EXERCISE DESCRIPTION: Every line of the material below that holds the string "field" should be copied.

INPUT MATERIAL:
Simulation summary

- rhombohedral LiF2H (R-3m, #166), (0001) biaxial strain, ε = -2%: PBE+D3(BJ) V/N 8 Å^3/atom
- tetragonal RuNb: PET-OMat-S (machine-learned potential) V/N 16 Å^3/atom; vs experiment: volume = 15.88 Å³/atom (diffraction)
- monoclinic cobalt monogermanide: DFT-PBE V/N 14 Å^3/atom
- ZrNb2Si3O12 (P1): DFT-PBEsol V/N 16 Å^3/atom
- rhombohedral ordered In1.5Al0.5O3 (R3, #146), (0001) biaxial strain, ε = -0.8%: SevenNet-l3i5 (machine-learned potential) V/N 12 Å^3/atom
- orthorhombic MoHfP2 (Imm2, #44), uniaxial [100] strain of -3.6%: DFT-PBE V/N 16 Å^3/atom
- tetragonal ordered Ge0.9Si0.1 (I-4m2, #119): Tersoff (force field) V/N 22 Å^3/atom
- hexagonal Mo2Ti2C3Si (P6_3/mmc, #194), (0001) biaxial strain, ε = -1.6%: SevenNet-0 (machine-learned potential) V/N 12 Å^3/atom
- spinel tricobalt tetrasulfide, (001) biaxial strain, ε = -1%: PET-MAD-S 1.6 (machine-learned potential) V/N 14 Å^3/atom; vs experiment: unstrained Co3S4 (Fd-3m): volume = 14.91 Å³/atom (diffraction)
- ZrSiC2 (P3m1): DFT-PBEsol V/N 13 Å^3/atom
- rhombohedral ordered In0.5Al0.5As0.5Sb0.5 (R3m, #160), uniaxial [0001] strain of -1.5%: PET-OMAD-S (machine-learned potential) V/N 28 Å^3/atom
- tetragonal LuSiGeNbO8 (I-4m2, #119), pressure: 8 GPa: rVV10 V/N 11 Å^3/atom
- monoclinic InCuF4 (C2/m, #12), (001) biaxial strain, ε = -1.6%: DFT (LDA) V/N 13 Å^3/atom
- RbTlSnF6 (P3m1): SevenNet-0 (machine-learned potential) V/N 18 Å^3/atom
- Ni (Fm-3m), at 12 GPa: ADP (force field) V/N 10 Å^3/atom; vs experiment: Ni (Fm-3m) at ambient pressure: volume = 10.94 Å³/atom (293 K, diffraction)
- monoclinic ordered W0.5Mo0.5O3 (P2_1, #4), uniaxial [100] strain of +2.25%: DFT-r2SCAN V/N 14 Å^3/atom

SOLUTION:
- tetragonal ordered Ge0.9Si0.1 (I-4m2, #119): Tersoff (force field) V/N 22 Å^3/atom
- Ni (Fm-3m), at 12 GPa: ADP (force field) V/N 10 Å^3/atom; vs experiment: Ni (Fm-3m) at ambient pressure: volume = 10.94 Å³/atom (293 K, diffraction)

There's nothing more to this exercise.